Thursday, January 24, 2013

Bits and Pieces

After yesterday's Congressional pyrotechnics display this morning's news seems tame by comparison. 
►As we wait for the media finally to begin paying serious attention to the North African part of MENA, here are a few links that caught my eye this morning.
You Tube has an interesting collection of videos from "no-comment TV" but I was not able to find an embed code.
This link will get you a good video. 

►Taking his cue from one of Joe Biden's not-so-sotto-voce remarks, Paul Krugman suggests the name Big Deal for Barack Obama's agenda, a latter-day echo of FDR's New Deal.
All in all, then, the Big Deal has been, well, a pretty big deal. But will its achievements last?
Mr. Obama overcame the biggest threat to his legacy simply by winning re-election. But George W. Bush also won re-election, a victory widely heralded as signaling the coming of a permanent conservative majority. So will Mr. Obama’s moment of glory prove equally fleeting? I don’t think so.
For one thing, the Big Deal’s main policy initiatives are already law. This is a contrast with Mr. Bush, who didn’t try to privatize Social Security until his second term — and it turned out that a “khaki” election won by posing as the nation’s defender against terrorists didn’t give him a mandate to dismantle a highly popular program.
And there’s another contrast: the Big Deal agenda is, in fact, fairly popular — and will become more popular once Obamacare goes into effect and people see both its real benefits and the fact that it won’t send Grandma to the death panels.
Finally, progressives have the demographic and cultural wind at their backs. Right-wingers flourished for decades by exploiting racial and social divisions — but that strategy has now turned against them as we become an increasingly diverse, socially liberal nation.

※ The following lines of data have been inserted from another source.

## MgAl<sub>10</sub>O<sub>16</sub> (space group R3m, rhombohedral)
r2SCAN meta-GGA results
mean linear thermal expansion (1000 K): 7.7 ppm/K
mean linear thermal expansion (1300 K): 7.9 ppm/K

## BaHf(BO<sub>3</sub>)<sub>2</sub> (space group R-3c, rhombohedral)
r2SCAN meta-GGA results
mean linear thermal expansion (1000 K): 6.2 ppm/K
mean linear thermal expansion (1300 K): 6.3 ppm/K

## LaY<sub>3</sub>O<sub>6</sub> (space group Ia-3, cubic)
r2SCAN meta-GGA results
mean linear thermal expansion (100 K): 2.2 ppm/K
mean linear thermal expansion (200 K): 5.3 ppm/K
mean linear thermal expansion (300 K): 6.7 ppm/K
mean linear thermal expansion (400 K): 7.3 ppm/K
mean linear thermal expansion (500 K): 7.6 ppm/K
mean linear thermal expansion (700 K): 7.9 ppm/K

## Hf3GeO8 (space group P-43m)
r2SCAN meta-GGA results
mean linear thermal expansion (100 K): 2.7 ppm/K
mean linear thermal expansion (200 K): 4.9 ppm/K
mean linear thermal expansion (300 K): 6.1 ppm/K
mean linear thermal expansion (400 K): 6.8 ppm/K
mean linear thermal expansion (500 K): 7.2 ppm/K
mean linear thermal expansion (700 K): 7.6 ppm/K

## AuSb2 (space group Pa-3)
r2SCAN meta-GGA results
mean linear thermal expansion (1000 K): 11.2 ppm/K
mean linear thermal expansion (1300 K): 11.3 ppm/K

## alpha-lead(II) oxide
r2SCAN+rVV10 results
mean linear thermal expansion (100 K): 12.8 ppm/K
mean linear thermal expansion (200 K): 15.1 ppm/K
mean linear thermal expansion (300 K): 15.8 ppm/K
mean linear thermal expansion (400 K): 16.2 ppm/K
mean linear thermal expansion (500 K): 16.3 ppm/K
mean linear thermal expansion (700 K): 16.5 ppm/K

## A15 V<sub>3</sub>Ir
r2SCAN meta-GGA results
mean linear thermal expansion (1000 K): 6.7 ppm/K
mean linear thermal expansion (1300 K): 6.8 ppm/K

## vanadium monoxide (VO) (space group Pmmn, orthorhombic)
r2SCAN+U results
mean linear thermal expansion (1000 K): 10.7 ppm/K
mean linear thermal expansion (1300 K): 10.8 ppm/K

## D022 vanadium trialuminide (space group I4/mmm, tetragonal)
r2SCAN meta-GGA results
mean linear thermal expansion (100 K): 3.4 ppm/K
mean linear thermal expansion (200 K): 7.7 ppm/K
mean linear thermal expansion (300 K): 9.3 ppm/K
mean linear thermal expansion (400 K): 10.0 ppm/K
mean linear thermal expansion (500 K): 10.3 ppm/K
mean linear thermal expansion (700 K): 10.7 ppm/K

## half-Heusler MgPdSb (space group F-43m)
r2SCAN meta-GGA results
mean linear thermal expansion (1000 K): 14.3 ppm/K
mean linear thermal expansion (1300 K): 14.4 ppm/K

## ZnV<sub>2</sub>O<sub>4</sub> (space group I4<sub>1</sub>/a, tetragonal)
r2SCAN+U results
mean linear thermal expansion (100 K): 1.1 ppm/K
mean linear thermal expansion (200 K): 3.8 ppm/K
mean linear thermal expansion (300 K): 5.5 ppm/K
mean linear thermal expansion (400 K): 6.3 ppm/K
mean linear thermal expansion (500 K): 6.8 ppm/K
mean linear thermal expansion (700 K): 7.3 ppm/K

## pyrite-type nickel disulfide
r2SCAN meta-GGA results
mean linear thermal expansion (100 K): 5.9 ppm/K
mean linear thermal expansion (200 K): 10.1 ppm/K
mean linear thermal expansion (300 K): 11.4 ppm/K
mean linear thermal expansion (400 K): 11.9 ppm/K
mean linear thermal expansion (500 K): 12.2 ppm/K
mean linear thermal expansion (700 K): 12.4 ppm/K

Simulation summary

When InMo3S3 (P63/m) is calculated with r2SCAN+rVV10, the density is 5.93 g/cm³, the energy above competing phases is 42 meV/atom and the cohesive energy is 4.87 eV/atom.
When Pb₈ThZr₆TcO₂₄ (R3) is calculated with HSE06, the computed band gap is 3.20 eV.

Simulation summary

Formula, Space group, Functional, Volume per atom [A^3/atom]
Pb7SSe3Te3, No. 8, PET-OMAD-S (machine-learned potential), 30.2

Computed values

Crystal	Symmetry	System	Theory	Result
alpha-Si3N4	-	substitutional sulfur on the nitrogen site (SN) (site 2 of 4), 1 in every 16 substituted	PBE	a 8.045 Å; c-axis length 5.636 Å; average bond length at the dopant site (3 nearest neighbors) 2.116 Å; volumetric strain based on volume per atom 4.669 %
TiTaAlC	P63mc	-	PBE	a 3.071 Å; c-axis length 13.88 Å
Simulation summary

crystal, symmetry, system, functional, remark, result
magnesium tantalate (MgTa2O6), "Pbcn, No. 60", valence-band holes, r²SCAN + spin-orbit coupling, "The holes are so heavy that they may hop rather than move in bands, which the calculation assumes", "S (300 K, doping 1e+18 cm⁻³) 720 μV K⁻¹; S (300 K, doping 1e+19 cm⁻³) 522 μV K⁻¹; S (300 K, doping 1e+20 cm⁻³) 329 μV K⁻¹; S (300 K, doping 1e+21 cm⁻³) 165 μV K⁻¹"
Hg2CdS3, "Cc, No. 9", conduction electrons, HSE06 + spin-orbit coupling, -, "S (300 K, doping 1e+18 cm⁻³) -202 μV K⁻¹; S (300 K, doping 1e+19 cm⁻³) -67 μV K⁻¹"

PBEsol gives Y2CrAlO6 (P4/mmm) (remark: not the ground state) a bulk elastic modulus of 213 GPa.
HSE06 gives Sn1 Ti5 (Cmmm, #65) a bulk elastic modulus of 123 GPa.
LDA predicts that P1 Sb2 Te4 (R3̄m, #166) has a bulk elastic modulus of 52 GPa.
optB88-vdW predicts that VCuSn2 (P4/mmm) (remark: not the ground state; doubtful) has a bulk elastic modulus of 98 GPa.
SevenNet-0 (machine-learned potential) predicts that Ta7Pd (Pm-3) has a bulk elastic modulus of 217 GPa.
SevenNet-0 (machine-learned potential) gives Hf4 Mg1 N2 Se1 (P6̄m2, #187) a bulk elastic modulus of 117 GPa.
r2SCAN predicts that Co1 Ru3 (Imm2, #44) has a bulk elastic modulus of 294 GPa.
PET-OMat-S (machine-learned potential) predicts that Al1 Ni2 Ta1 (P4/mmm, #123) has a bulk elastic modulus of 180 GPa.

►I want to think that after yesterday's so-called "hearings" (I saw one Twitter suggestion they should be called "Talkings" since those who are supposed to be hearing do more talking than listening) that l'affair Benghazi can finally be put to bed.  Time will tell.
To tie up a loose end, one tidbit should be noted for the record, the business about smuggling Libyan arms to Turkey, mentioned during Rand Paul's insolent outburst (which my guess made the Secretary of State want to out him for breaching classified material in public, the kind of behavior that put Bradley Manning and Julian Assange in jail).
Last year in a long, link-filled post, Josh Landis already covered this circumstantial possibility.
Since that much is already public, I can safely say that the GOP's knee-jerk reaction to what happened in Benghazi is nothing short of the same kind of duplicity that takes remarks like "You didn't build that" and now "What difference does it make" out of context simply for political agitprop.
Nuff about that.


► Tomorrow, January 25, marks the two-year anniversary of the uprising of the Egyptian democrats who finally brought the Mubarak era to an end. Much has happened in the intervening two years, but as a reminder to part of the bitter price paid to achieve that victory, check out this moving collection of photos in The Egyptian Independent
Hundreds of Egyptian citizens lost their eyesight during the events of the Egyptian revolution that began on 25 January 2011 and continued 18 months, until the first president was elected.
In an attempt to abort the rallies and frighten away demonstrators, security forces shot at their eyes, killing some and wounding many.
This work follows the survivors of these attacks, whose lives have changed drastically. Some have lost friends, others are ashamed to go outside and others rely on family for support.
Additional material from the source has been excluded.